The state says that it’s "undeniable" that reducing Georgia’s consumption would result in more water in the Apalachicola River because the Army Corps doesn’t have enough storage capacity to hold back water before it flows into Florida "even if it wanted to" (Greenwire, June 6).
The Trump administration, though, filed a brief last week claiming that there’s a lot of uncertainty over how the Army Corps would respond to a consumption cap, particularly during drier periods.
And the government noted that, even if the Supreme Court were to cap Georgia’s water use, it "would not formally bind the Corps to take any particular action" because the corps wasn’t a party in the suit.

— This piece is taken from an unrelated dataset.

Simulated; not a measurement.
{"formula": "Ag2In2GeSe6", "space_group": "Cc", "property": "an insulator's quasiparticle gap, as photoemission measures it", "method": {"name": "G₀W₀, starting from the crystal as relaxed in r²SCAN+rVV10", "program": "dft", "settings": {"start": "PBE"}, "as_run": ["G₀W₀ from PBE, by the DFT code, on the structure that r²SCAN+rVV10 relaxed in the DFT code, with the screening's full dependence on frequency and without spin–orbit coupling or phonons."], "by_quantity": ["band gap, least direct gap: G₀W₀ from PBE"], "in_general": "One step of many-body perturbation theory corrects a starting functional's band edges for screened exchange and correlation. Excitons, phonons and spin–orbit coupling, which usually lower absorption edges, are left out. Started from r²SCAN it averaged 0.1 eV above 24 simple solids' measured gaps, and started from HSE06 0.3, scattering by 0.2. From r²SCAN, shallow filled d levels left gaps too narrow, by 1.4 eV in CuCl and 0.5 in ZnO, probably partly because our basis is incomplete. The DFT code calculates the quasiparticle levels. Our own scripts extrapolate them in plane waves and k-points, interpolate the corrections onto the crystal's denser bands, and for heavy atoms may estimate spin–orbit coupling from its effect in r²SCAN.", "caveats": ["One step of GW depends on its start. From PBE it usually leaves gaps too narrow, most with shallow filled d levels, or where it more than doubles PBE's gap."]}, "notes": ["G₀W₀ from PBE, by the DFT code, on the structure that r²SCAN+rVV10 relaxed in the DFT code, with the screening's full dependence on frequency and without spin–orbit coupling or phonons."], "values": {"band_gap_by_G₀W₀_from_PBE_in_eV": 1.26, "least_direct_gap_by_G₀W₀_from_PBE_in_eV": 1.26, "excess_of_the_least_direct_gap_over_the_band_gap_by_G₀W₀_from_PBE_in_eV": 0}, "structure": {"cell": {"a": 12.758, "b": 7.512, "c": 12.707, "beta": 109.69}, "sites": [["Ag", "4a", 0, 0.0906, 0], ["Ag", "4a", 0.2044, 0.2883, 0.6659], ["In", "4a", 0.0231, 0.4051, 0.3102], ["In", "4a", 0.3406, 0.0632, 0.0084], ["Ge", "4a", 0.2747, 0.2364, 0.2502], ["Se", "4a", 0.0135, 0.2612, 0.4942], ["Se", "4a", 0.1953, 0.0082, 0.8072], ["Se", "4a", 0.1967, 0.2666, 0.0567], ["Se", "4a", 0.2305, 0.4863, 0.3374], ["Se", "4a", 0.3941, 0.2347, 0.6217], ["Se", "4a", 0.4674, 0.2455, 0.2949]], "relaxed_in": "r²SCAN+rVV10", "starting_structure": "a measured one from the Crystallography Open Database"}, "notes_on_the_results": {"notes": ["Band gap by G₀W₀: 1.26 eV, direct, at Γ.", "In PBE, G₀W₀'s two edge states lie 0.42 eV apart. With bare exact exchange in place of PBE's exchange and correlation they would lie 6.7 eV apart, so screening takes back 5.4 eV. The quasiparticles' weights Z are 0.73 at the top and 0.76 at the bottom.", "Convergence: 24 k-points, with the screening and the empty bands cut off at 100 eV, give an unconverged 1.07 eV. Extrapolating the mesh, from 9 and 24 points, changes that by +0.07 eV. Extrapolating the basis, by runs with harder PAW files and cutoffs of up to 260 eV on a coarser mesh, and by a remainder that is fitted to higher cutoffs in small cells, changes it by +0.12 eV. The numerical error is about ±0.08 eV, mostly from the k-mesh."], "on_the_method": {"caveats": ["The numerical error is about ±0.08 eV, mostly from the k-mesh."], "uncertainty_of_the_calculation": {"band gap": "0.08 eV"}}}, "run_times": {"this_calculation": ["G₀W₀@PBE quasiparticle energies with their ground state, 4 runs (22 atoms): from 2.6 min (2 k-points, 1,591 bands, 105 eV screening cutoff) to 25 min (9 k-points, 1,476 bands, 100 eV screening cutoff) on 16 vCPUs, summing to 38 min.", "G₀W₀@PBE quasiparticle energies with their ground state (22 atoms, 2 k-points, 1,476 bands, 100 eV screening cutoff): 4.1 min on 4 vCPUs (AMD EPYC).", "G₀W₀@PBE quasiparticle energies with their ground state, 2 runs (22 atoms): 24 min (2 k-points, 5,647 bands, 260 eV screening cutoff) and 45 min (24 k-points, 1,476 bands, 100 eV screening cutoff) on 60 vCPUs (AMD EPYC).", "r²SCAN+rVV10 single point with band energies, 2 runs (22 atoms, 48 k-points): 18 s (bands at 5 k-points) and 27 s (bands at 3 k-points) on 16 vCPUs.", "r²SCAN single point (22 atoms, 18 k-points): 42 s on 4 vCPUs (AMD EPYC).", "r²SCAN single point (22 atoms, 75 k-points): 28 s on 16 vCPUs (AMD EPYC).", "r²SCAN single point with band energies, 2 runs (22 atoms, 48 k-points): 23 s (bands at 5 k-points) and 80 s (bands at 87 k-points) on 16 vCPUs (AMD EPYC).", "r²SCAN+SOC single point with band energies (22 atoms, 30 k-points, with a search for the band edges over many further k-points): 92 s on 16 vCPUs (AMD EPYC).", "Together these used 81 vCPU-hours."]}}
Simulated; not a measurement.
{"formula": "BiHfZrO6", "space_group": "Cmm2", "property": "refractive index and optical absorption", "method": {"name": "r²SCAN by independent particles, moved to HSE06's gap, without excitons, local fields, phonons or spin–orbit coupling", "program": "dft", "known_error": "In our tests on 54 crystals with direct gaps over 1.2 eV, it missed the refractive index measured below the gap by 3% on average, while Abbe numbers were about a quarter too high, and absorption near the edge was often only half the measured."}, "notes": ["If p, d or f levels of Bi form a band edge, spin–orbit coupling mixes them, which can brighten a weak or forbidden transition, though not one that parity forbids, and can shrink the spread between polarisations.", "The onsets share the error of HSE06's gap. In our tests on 150 semiconductors to which it gave 1 to 4 eV, HSE06 missed the measured gap by 0.3 eV on average, and was up to about 1 eV too narrow in ionic ones.", "Coordinates of k are in the reciprocal axes of the conventional cell."], "values": {"refractive_index_at_long_wavelengths": 2.25, "electronic_permittivity": 5.05, "refractive_index_at_589_nm": 2.35, "refractive_index_at_589_nm_by_polarisation": {"along a": 2.38, "along b": 2.22, "along c": 2.45}, "birefringence_at_long_wavelengths": 0.171, "birefringence_at_589_nm": 0.23, "abbe_number": null, "onset_of_direct_absorption_at_1_per_μm_eV": 1.7, "onset_above_band_gap_eV": 0.36, "onset_of_direct_absorption_at_10_per_μm_eV": 3.41, "direct_absorption_at_589_nm_per_μm": 3.7, "efficiency_of_an_ideal_solar_cell_0.5_μm_thick_by_direct_absorption_percent": 18.6}, "structure": {"cell": {"a": 6.924, "b": 7.049, "c": 9.979}, "sites": [["Bi", "2a", 0, 0, 0], ["Bi", "2b", 0, 0.5, 0.4992], ["Hf", "2a", 0, 0, 0.3345], ["Hf", "2b", 0, 0.5, 0.8337], ["Zr", "2a", 0, 0, 0.6664], ["Zr", "2b", 0, 0.5, 0.1636], ["O", "4d", 0.1936, 0, 0.4989], ["O", "4d", 0.2033, 0, 0.1883], ["O", "4d", 0.2042, 0, 0.8124], ["O", "4e", 0, 0.3028, 0.338], ["O", "4e", 0, 0.3055, 0.6625], ["O", "4e", 0, 0.3228, 0.9977]], "relaxed_in": "r²SCAN", "starting_structure": "a calculated one from the Alexandria database"}, "ground_state": {"method": "r²SCAN", "program": "dft", "energy_above_hull_meV_per_atom": 87, "magnetic_order": "none"}, "notes_on_the_results": {"notes": ["Every transition is moved up by 0.66 eV, which makes the least direct gap 1.66 eV, as in HSE06. The band gap in HSE06 is 1.33 eV, and without phonons nothing is absorbed between the two.", "The transition across r²SCAN's least direct gap, at a point near k = (0, 0.54, 0.5), is weak: its Kane energy 2|p|²/m is 0.06 eV, as a mean over polarisations (0.00 along a, 0.00 along b and 0.18 along c). The first transition at that point whose mean Kane energy is 1 eV or more lies 2.95 eV higher.", "Some polarisation reaches 1 per μm at 1.67 eV, and at 2.07 eV all of them do, a spread of 0.41 eV. By axis, it is first reached at 2.07 eV along a, 1.70 eV along b and 1.67 eV along c.", "Up to 9 eV, the mean ε₂, smoothed by 0.1 eV, has peaks of 0.81 at 2.1 eV, 2.1 at 3.7 eV, 2.6 at 4.7 eV and 6.9 at 6.7 eV.", "Light of 589 nm lies above the direct gap, so the index there is the real part of a complex one, which we haven't tested and which can change fast with the wavelength. The mean index doesn't rise from 656 nm to 486, where it is 2.35 and 2.30, so it has no Abbe number.", "Sunlight (AM1.5G) offers 35.2 mA/cm² above the band gap of 1.33 eV, of which a film 500 nm thick on a mirror, with no reflection at its front, absorbs 19.7 by direct transitions. With only the radiative loss of a perfect absorber with that gap, a film's efficiency would be 18.6%. With so indirect a gap a real film also absorbs with a phonon's help, as silicon does, and could be far more efficient.", "The remaining notes are on the crystal's structure and ground state.", "At its size, the gap in r²SCAN is typically 20 to 40% too narrow, by our tests, and can be under half the real one."]}, "run_times": {"this_property": ["HSE06 single point with band energies (18 atoms, 64 k-points, bands at 2 k-points): 55 s on 16 vCPUs (AMD EPYC).", "r²SCAN single point with independent-particle optics (18 atoms, 144 k-points, 72-point k-mesh for the optics, 163 bands, k·p interpolation between the k-points): 2.1 min on 4 vCPUs (AMD EPYC).", "r²SCAN single point with independent-particle optics (18 atoms, 144 k-points, 1 k-point for the optics, 44 empty bands): 39 s on 4 vCPUs (AMD EPYC).", "Together these used 26 vCPU-minutes."]}}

DOJ said it wanted to ensure that the high court understands how the corps operates its system of dams for the ACF River Basin and to protect its ability to operate the system as required by law.
The department repeated what the Obama administration told Lancaster: that whether a consumption cap on Georgia causes more water to flow into Florida depends on the flow of water in the river system and whether the Army Corps is running the dam system under "drought operations."
During such operations, protocols call on the Army Corps to store additional water flowing into the river basin — not release it to Florida. While the corps retains discretion to send more water to the Sunshine State, it has to abide by congressional authority and statutes, DOJ told the Supreme Court.
It remains a "significant and difficult question" whether the law allows the corps to routinely release water from storage, DOJ said. The corps would need to explore the issue "before formally committing to operate the projects in any particular way as a matter of course," the department said.
DOJ noted that any changes to the Army Corps’ procedures would require a public process and environmental review. "The Corps cannot prejudge those required processes," DOJ said.
Still, Trump administration lawyers acknowledged that capping Georgia’s water use in the basin would "generally benefit the ACF system." It would allow the corps to meet minimum flow requirements for a longer period of time during droughts and shorten the time it takes to resume normal operations after a drought.
Rio Grande water dispute
While the government maintained that it does not need to formally join Florida v. Georgia, DOJ on the other hand sought to remain a key player in the litigation involving Texas, New Mexico and Colorado.
The dispute between the states involves the 1938 compact approved by Congress to apportion water in the Rio Grande Basin.
Texas’ lawsuit in the Supreme Court claims that New Mexico is violating the compact by diverting water before it crosses into the Lone Star State. According to Texas, the compact mandates the diversion of a certain amount of water to New Mexico’s Elephant Butte Reservoir, a part of the Rio Grande Project. The state argues that the water must be allowed to flow from there unimpeded through southern New Mexico into Texas.
New Mexico moved to dismiss Texas’ complaint, but in February, the special master assigned to the case, A. Gregory Grimsal, issued a report recommending that the litigation move forward (Greenwire, Feb. 10).
The Obama administration had supported Texas’ claims. In a July 28 brief, DOJ again backed Texas, filing a court brief seeking to overrule New Mexico’s and Colorado’s objections to the February special master report.
DOJ argued that New Mexico’s claims that Grimsal made several "analytical errors" are "based on a considerable overreading of isolated statements" in the special master’s 351-page report.
The government took issue with New Mexico’s statement that the compact and the special master’s report took away its sovereign immunity. New Mexico is not required to cede ownership of Rio Grande water but rather to administer state law in accordance with the compact, DOJ argued.
And DOJ rejected Colorado’s argument that the federal government is only allowed to intervene in the legal dispute to the extent needed to protect its treaty obligations with New Mexico.
DOJ said it wants to both protect its obligation to deliver water to Mexico and make sure Texas gets its fair share of water.